Tuesday, June 28, 2011

Scanning the Supermarket Barcode, from Punch Cards to Vanity Branding


Thirty-seven years ago today, a strange new computer technology entered the supermarket. On June 26, 1974, a white male by the name of Clyde Dawson entered Marsh Supermarket in Troy, Ohio. He loaded up his cart with groceries and approached the checkout line. The cashier that day was Sharon Buchanan. At 8:01 a.m., she picked a 10-pack of Wrigley’s Juicy Fruit chewing gum out of his cart and scanned it.

The gum has now been immortalized at the Smithsonian National Museum of American History. That first scan signified a radical transformation of the supermarket, ushering in the era of the Universal Product Code (U.P.C.)—the nondescript, monochrome rectangle that adorns nearly every retail item we purchase. Today, it’s become a standard for consumer products in the electronic age.


It all started in Southern California, where grocery stores evolved into single-story supermarkets with names like McDaniel’s, Ralph’s Grocery Company, and Alpha Beta, according to Richard W. Longstreth’s The Drive-In, the Supermarket, and the Transformation of Commercial Space in Los Angeles, 1914-1941. Supermarkets were designed for one-stop shopping. Readily accessible by automobile? Check. Stocked with more products than ever before? Check. Low prices? Check. Personal attention? Unlikely. A systematic method for keeping track of their stocks? Not so much.
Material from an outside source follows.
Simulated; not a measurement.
{"formula": "Rb2CeAu2Se4", "space_group": "C2/m", "property": "relaxed structure and formation energy", "method": {"name": "r²SCAN+rVV10", "program": "dft", "known_error": "On compounds with a large volume per atom in our tests, it missed measured formation enthalpies by 0.06 eV per atom and volumes by 1.7% on average. Its competing phases and elements may have used any of our builds. Put on one zero, their energies agreed within 0.13 meV per atom in nine of ten, but about one magnetic run in fifty ended in another state."}, "notes": ["A learned potential took the relaxation's first steps, and DFT finished it. No distortion of lower symmetry was looked for, except any that an order of spins or orbitals brings, so the crystal may be unstable against one.", "The values with spin–orbit coupling rest on a further run, with no atom moved. All the others leave it out.", "The hull is built from a list of measured and predicted phases of these elements, in the same method. Most of those were relaxed by a learned potential and then loosely by DFT, which in a few left the potential's cell as it was.", "In our tests the cohesive energies of 22 transition metals missed by 0.4 eV per atom on average, and a compound carries its elements' errors in proportion.", "A label such as Se1 counts that element's sites, in the structure's order.", "The formation energy is relative to bcc Rb, fcc Ce, fcc Au and trigonal Se.", "Our list of phases has no other structure of this formula, so none was compared.", "r²SCAN leaves the 4f electron of trivalent Ce at the Fermi level, which can make an insulator a metal. A partly filled 4f shell has several states in r²SCAN, and a calculation can end in one that is up to 0.1 eV per atom above the lowest.", "Its two gaps alone don't show whether spin–orbit coupling has inverted the bands."], "caution": "Some of these results are doubtful; see the notes after them.", "structure": {"cell": {"a": 15.258, "b": 4.228, "c": 8.133, "beta": 109.18}, "sites": [["Rb", "4i", 0.1342, 0, 0.5747], ["Ce", "2a", 0, 0, 0], ["Au", "4i", 0.3258, 0, 0.0104], ["Se", "4i", 0.1952, 0, 0.1955], ["Se", "4i", 0.4891, 0, 0.24]], "relaxed_in": "r²SCAN+rVV10", "before_relaxation": {"source": "a calculated one from the Alexandria database", "space_group": "C2/m", "cell": {"a": 15.634, "b": 4.315, "c": 8.244, "beta": 108.97}, "sites": [["Rb", "4i", 0.1352, 0, 0.579], ["Ce", "2a", 0, 0, 0], ["Au", "4i", 0.3302, 0, 0.0055], ["Se", "4i", 0.1941, 0, 0.1891], ["Se", "4i", 0.4899, 0, 0.2374]]}}, "values": {"formation_energy_eV_per_atom": -1.151, "energy_above_hull_meV_per_atom": 53, "cohesive_energy_eV_per_atom": 3.87, "band_gap_eV": 0.18, "gap_is_direct": false, "least_direct_gap_eV": 0.27, "density_g_per_cm3": 6.84, "volume_Å3_per_atom": 27.53, "magnetic_order": "none", "formation_energy_with_spin_orbit_eV_per_atom": -1.147, "band_gap_with_spin_orbit_eV": 0.08, "least_direct_gap_with_spin_orbit_eV": 0.21, "dimensions_of_bonding": 3, "is_polar": false, "nearest_neighbours_Å": {"Au–Se": 2.58, "Ce–Se": 2.88, "Rb–Se": 3.4}, "neighbours": {"Rb": "7 Se at 3.40 to 3.58 Å", "Ce": "6 Se (2 at 2.88 and 4 at 2.92 Å) and 4 Au at 3.42 Å [CeSe₆ octahedron, angles 85 to 95°]", "Au": "4 Se (1 at 2.58, 2 at 2.65 and 1 at 2.87 Å), 2 Au at 3.10 Å and 2 Ce at 3.42 Å [AuSe₄ tetrahedron, uneven bonds]", "Se1": "3 Au (2 at 2.65 and 1 at 2.87 Å), 1 Ce at 2.88 Å and 3 Rb (2 at 3.40 and 1 at 3.50 Å)", "Se2": "1 Au at 2.58 Å, 2 Ce at 2.92 Å and 4 Rb (2 at 3.48 and 2 at 3.58 Å)"}, "shortest_distances_of_other_pairs_Å": {"Rb–Au": 3.78, "Rb–Rb": 3.87}, "lowest_mixture_of_other_formulas": [{"formula": "RbAuSe2", "space_group": "P4/mbm", "share_of_atoms": 0.444, "formation_energy_eV_per_atom": -0.691, "structure_is_by_analogy": true}, {"formula": "RbCeSe2", "space_group": "R-3m", "share_of_atoms": 0.444, "formation_energy_eV_per_atom": -2.017, "structure_is_from": "the Materials Project"}, {"formula": "Au", "share_of_atoms": 0.111}], "energy_above_that_mixture_meV_per_atom": 53}, "notes_on_the_results": {"notes": ["With a gap as narrow as this crystal's, r²SCAN+rVV10 can put the wrong valley lowest, as it does in Ge.", "Through its 6 Se, Ce shares edges with 2 Ce and 4 Au, and corners with 2 Au. Through its 4 Se, Au shares edges with 2 Ce and 2 Au, and corners with 1 Ce and 2 Au (Au–Se–Au 106°). That count leaves out Rb.", "No lower state came from starting with parallel or opposed spins. The first, coarse run had moments, which died in the relaxation.", "The band gap is indirect, from Γ to the zone-boundary point k = (0.5, 0.5, 0). The least direct gap lies at Γ. Here k is in the reciprocal axes of the conventional cell.", "In r²SCAN+rVV10, a gap as narrow as this crystal's is often half the real one, or less.", "Its Ce comes out tetravalent, with no moment, which is doubtful in a compound without N, O, F or Cl: in our tests Ce was trivalent in all 30 such compounds that had a gap and a measured structure, though most of their formulas ask for that. So the real crystal, if it exists, may have moments on Ce, and then a narrower gap or none, whatever the method's usual error."]}, "run_times": {"relaxation_and_ground_state": ["The learned potential PET-MAD, first guess at the structure, which DFT may not use (9 atoms): 12 s on 4 vCPUs (AMD EPYC).", "r²SCAN+rVV10 single point, 9 runs (9 atoms): from 16 s (80 k-points, light settings) to 45 s (80 k-points, spin-polarised, light settings) on 4 vCPUs (Intel Xeon), summing to 4.1 min.", "r²SCAN+rVV10 single point, 6 runs: from 10 s (9 atoms, 192 k-points) to 29 s (18 atoms, 48 k-points, spin-polarised, light settings) on 16 vCPUs (Intel Xeon), summing to 2.0 min.", "r²SCAN+rVV10 relaxation, 2 runs (9 atoms, 160 k-points, spin-polarised, 7 steps): 56 to 65 s each on 16 vCPUs (Intel Xeon).", "r²SCAN+rVV10 single point with band energies (9 atoms, 96 k-points, bands at 179 k-points): 20 s on 16 vCPUs (Intel Xeon).", "r²SCAN+rVV10 single point with band energies (9 atoms, 96 k-points, bands at 20 k-points): 47 s on 4 vCPUs (Intel Xeon).", "r²SCAN+rVV10+SOC single point with band energies, 2 runs (9 atoms, 60 k-points): 16 s (bands at 11 k-points) and 16 s (with a search for the band edges over many further k-points) on 16 vCPUs (Intel Xeon).", "Together these used 99 vCPU-minutes."]}}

Soon, supermarkets began looking for ways to better manage an ever-increasing inventory. In 1932, a Harvard business student named Wallace Flint conceived of a punch-card system, much like the one developed for the 1890 U.S. Census, but the cards were easily damaged and the devices for reading them unwieldy. Then, in 1948, Bernie Silver, a graduate student at the Drexel Institute in Philadelphia, began working with Joe Woodland on the idea of making the Morse Code visible. Woodland later took a job at IBM. His patent for the primitive bar code was eventually sold to Philco/RCA.